In recent years, adult entertainment outfit Malibu Media has often been described as a copyright trolling operation.
The company, known for its popular “X-Art” brand, has gone after thousands of alleged file-sharers in U.S. courts. Many of its targets settle their cases out of court, but others choose to ignore them.
Not responding at all can be quite risky. If a defendant is named in a lawsuit and properly served, the court typically requires a response. If that doesn’t come, the complaining party can request a default judgment.
This is also what happened to New Jersey resident Amiram Peled, who was accused of downloading 19 titles from Malibu Media after the company linked his IP-address to unauthorized BitTorrent activity. Peled was made aware of these allegations but didn’t show up in court to offer a defense.
As a result, Malibu Media submitted a motion arguing that it’s entitled to $28,500 in statutory damages for copyright infringement and an additional $467.55 in costs.
In many cases, courts grant default judgment requests, as there is no defense. This has allowed Malibu Media to collect dozens, if not hundreds of default judgments. However, in the present matter, a judge decided otherwise.
In a recently released opinion, U.S. District Judge Katharine S. Hayden denied the motion, concluding that Malibu Media isn’t entitled to anything.

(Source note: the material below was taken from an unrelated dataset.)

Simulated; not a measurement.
{"material": "amorphous Hf₀.₉Si₀.₁O₂ on Ga₂AsP", "family": "amorphous insulators on silicon, germanium and other cubic channels", "design": {"channel": "Ga2AsP", "host": "Hf", "guest": "Si", "share": 0.1, "nitrogen": 0}, "what": "one periodic stack of amorphous Hf₀.₉Si₀.₁O₂ and Ga₂AsP(001), with two interfaces", "formula": "Ga48Hf36As20O92P20Si4", "method": "A stack is periodic, with two abrupt interfaces on Ga₂AsP(001), and has no native oxide, interlayer, hydrogen or fixed charge. Both of the channel's faces end in Ga. The insulator has just enough extra anions to take the electrons of the faces' cut bonds. The channel is an unstrained, ordered cell of eight atoms, and not a random alloy. The insulator was melted and quenched between the faces by the learned potential PET-MAD, with every mass set to 25 u, under restraints that keep the channel whole, its back bonds free of anions, the anions apart and the film unpolarised. Then r²SCAN relaxed it for up to about eight steps at one k-point, with the channel's inner planes held, and lined up the two sides by the potentials at their atoms. The insulator's edges are medians over 6 cells of the glass alone, which PET-MAD quenched and r²SCAN relaxed. They are from PBE0 with 1/ε∞ of exact exchange, in one snapshot of PET-MAD's zero-point and 300 K vibrations. The channel's edges are HSE06's at r²SCAN's lattice, with the valence edge raised as spin–orbit coupling raises r²SCAN's. The code is our DFT code, but for the channel's lattice and spin–orbit shift and the glass's ε∞, which are VASP's.", "check_against_measurements": {"summary": "This method failed its check, against internal photoemission from one group on 12 channels and photoemission from seven groups on silicon. Between channels, a change in the insulator's conduction edge over the channel's valence edge was 0.68 eV off (root mean square), where 0.5 was allowed and predicting no change gives 0.70. A change of insulator was 0.69 eV off for electrons, against 0.64, and 0.87 for holes, against 0.92. Without silica, both were about twice as far off as predicting no change. Against internal photoemission, the conduction edges of insulators other than silica lay 0.5 eV too low on silicon, on average, and 0.5 eV too high on germanium. Barriers for holes were 0.7 eV too high on average, and Al₂O₃'s and HfO₂'s on silicon 0.9 to 2.3 eV too high. Nine of the alloy channels weren't compared, SiGe among them. The channel's gap, which the barrier for electrons subtracts, is unchecked, as are the density, the permittivity and the bonds.", "properties": {}}, "caveats": ["The potential feels no long-range field, and it sets where the ions near the interface end up, and so the interface's dipole. Melting eight pairs again in r²SCAN moved their mean barriers by up to 0.7 eV, and the standard errors leave that out.", "A stack has a gap if r²SCAN gives it over 0.3 eV at its one k-point. The others are averaged in, and the mean is unsound if they are the majority.", "By our own rule, a cell is partly crystallised if its cations' strongest Bragg peak is over half a perfect crystal's. Glassy ones have 0.15 to 0.4 of it, and some lie between.", "The hybrid's gaps of these glasses can miss those of real films by about 2 eV either way. Silica's is 9.9 eV against a measured 8.9 (Afanas'ev and Stesmans, 2000)."], "this_stack": {"electron_barrier_ev": 1.81, "hole_barrier_ev": 2.855, "r2scan_gap_at_one_k_point_ev": 2.097}, "mean_of_all_stacks": {"electron_barrier_ev": 1.843, "hole_barrier_ev": 2.821, "percent_with_a_gap": 100.0}, "partly_crystallised": false, "strongest_bragg_peak_of_the_cations": 0.266, "mean_atom_of_the_channel_faces": {"bonds_to_insulator_anions": 2.125, "bonds_to_insulator_cations": 0.0, "bonds_along_the_face": 0.0, "share_with_under_four_bonds": 0.062}, "largest_force_left_ev_angstrom": 0.055, "quench_ps": 13.8, "structure_from_learned_potential": {"lattice_angstrom": [[11.115, 0.0, 0.0], [0.0, 11.115, 0.0], [0.0, 0.0, 29.484]], "sites_fractional": [["Ga", 0.9973, 0.0398, 0.4852], ["Ga", 0.2326, 0.2441, 0.4715], ["Ga", 0.0307, 0.5199, 0.4678], ["Ga", 0.242, 0.7485, 0.4753], ["Ga", 0.5387, 0.0177, 0.4784], ["Ga", 0.7509, 0.2568, 0.4614], ["Ga", 0.5216, 0.5133, 0.469], ["Ga", 0.7216, 0.7284, 0.4652], ["P", 0.1302, 0.3772, 0.4231], ["As", 0.3807, 0.1216, 0.4316], ["P", 0.1171, 0.8851, 0.4341], ["As", 0.3747, 0.6287, 0.426], ["P", 0.6264, 0.3831, 0.4206], ["As", 0.8844, 0.1259, 0.4217], ["P", 0.6173, 0.8755, 0.4236], ["As", 0.8766, 0.621, 0.4235], ["Ga", 0.008, 0.2526, 0.3756], ["Ga", 0.2451, 0.9984, 0.382], ["Ga", 0.0063, 0.7571, 0.3802], ["Ga", 0.2511, 0.5038, 0.3766], ["Ga", 0.5011, 0.2475, 0.3785], ["Ga", 0.7462, 0.9978, 0.3777], ["Ga", 0.5007, 0.7512, 0.3766], ["Ga", 0.7499, 0.502, 0.3746], ["P", 0.125, 0.125, 0.3299], ["As", 0.375, 0.375, 0.3299], ["P", 0.125, 0.625, 0.3299], ["As", 0.375, 0.875, 0.3299], ["P", 0.625, 0.125, 0.3299], ["As", 0.875, 0.375, 0.3299], ["P", 0.625, 0.625, 0.3299], ["As", 0.875, 0.875, 0.3299], ["Ga", 0.0044, 0.0, 0.2827], ["Ga", 0.2456, 0.25, 0.2827], ["Ga", 0.0044, 0.5, 0.2827], ["Ga", 0.2456, 0.75, 0.2827], ["Ga", 0.5044, 0.0, 0.2827], ["Ga", 0.7456, 0.25, 0.2827], ["Ga", 0.5044, 0.5, 0.2827], ["Ga", 0.7456, 0.75, 0.2827], ["P", 0.125, 0.375, 0.2356], ["As", 0.375, 0.125, 0.2356], ["P", 0.125, 0.875, 0.2356], ["As", 0.375, 0.625, 0.2356], ["P", 0.625, 0.375, 0.2356], ["As", 0.875, 0.125, 0.2356], ["P", 0.625, 0.875, 0.2356], ["As", 0.875, 0.625, 0.2356], ["Ga", 0.0044, 0.25, 0.1885], ["Ga", 0.2456, 0.0, 0.1885], ["Ga", 0.0044, 0.75, 0.1885], ["Ga", 0.2456, 0.5, 0.1885], ["Ga", 0.5044, 0.25, 0.1885], ["Ga", 0.7456, 0.0, 0.1885], ["Ga", 0.5044, 0.75, 0.1885], ["Ga", 0.7456, 0.5, 0.1885], ["P", 0.125, 0.125, 0.1414], ["As", 0.375, 0.375, 0.1414], ["P", 0.125, 0.625, 0.1414], ["As", 0.375, 0.875, 0.1414], ["P", 0.625, 0.125, 0.1414], ["As", 0.875, 0.375, 0.1414], ["P", 0.625, 0.625, 0.1414], ["As", 0.875, 0.875, 0.1414], ["Ga", 0.0066, 0.0029, 0.0936], ["Ga", 0.2495, 0.242, 0.0949], ["Ga", 0.0079, 0.5018, 0.0947], ["Ga", 0.248, 0.7458, 0.0903], ["Ga", 0.5083, 0.9987, 0.0945], ["Ga", 0.7403, 0.2524, 0.092], ["Ga", 0.5072, 0.5015, 0.0924], ["Ga", 0.755, 0.7386, 0.095], ["P", 0.1275, 0.3695, 0.051], ["As", 0.3871, 0.13, 0.0449], ["P", 0.1272, 0.8851, 0.042], ["As", 0.3825, 0.6213, 0.0419], ["P", 0.6345, 0.3895, 0.042], ["As", 0.8723, 0.1225, 0.0462], ["P", 0.6248, 0.8584, 0.0533], ["As", 0.8976, 0.6357, 0.0446], ["Ga", 0.9803, 0.2797, 0.006], ["Ga", 0.2872, 0.9763, 0.0006], ["Ga", 0.9873, 0.7976, 0.9902], ["Ga", 0.2582, 0.4757, 0.0021], ["Ga", 0.4844, 0.2898, 0.9989], ["Ga", 0.7528, 0.9676, 0.0085], ["Ga", 0.5232, 0.7474, 0.9956], ["Ga", 0.7742, 0.523, 0.9925], ["O", 0.9528, 0.5389, 0.6117], ["O", 0.0525, 0.2924, 0.5972], ["O", 0.4102, 0.6117, 0.5731], ["O", 0.4581, 0.0101, 0.7977], ["Hf", 0.415, 0.8946, 0.91], ["O", 0.8183, 0.2834, 0.518], ["O", 0.5336, 0.0201, 0.8805], ["O", 0.1806, 0.2366, 0.6946], ["O", 0.5987, 0.616, 0.6367], ["O", 0.0457, 0.2199, 0.9525],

The denial is based on a culmination of rulings in similar BitTorrent piracy cases. While Malibu Media portrayed the defendant as the copyright infringer, the Court wasn’t convinced that Peled is the one who actually downloaded the files.
“[T]he Court is concerned that, no matter how reliable the tracing technology is, Peled’s status as the subscriber of the IP address is insufficient to prove that he was in fact the infringer of the copyrighted materials,” Judge Hayden writes.
Judge Hayden carefully reviewed how other cases handled similar allegations. While some ruled that geolocation data and an IP-address is sufficient for a default judgment to be granted, other rulings were more critical.
The order specifically cites the highly critical opinion of Judge Royce C. Lamberth, who threw out a similar case in the District of Columbia.
“In a scathing opinion, Judge Lamberth described Strike 3 as a ‘copyright troll,’ and accused it of using bad technology to support predatory litigation,” Judge Hayden writes, also referencing the part claiming that Malibu appears to use the courts “as an ATM.”
The Ninth Circuit Court of Appeals ruling in the Cobbler Nevada v. Gonzales case is mentioned as well. There, the court ruled that identifying the registered subscriber of an IP-address is by itself not enough to argue that the person is also the infringer.
This order trickled down to lower courts, with several judges demanding “something more” than just an IP-address in these cases. This includes a previous denial of a default judgment in New Jersey, and also the present case against Mr. Peled.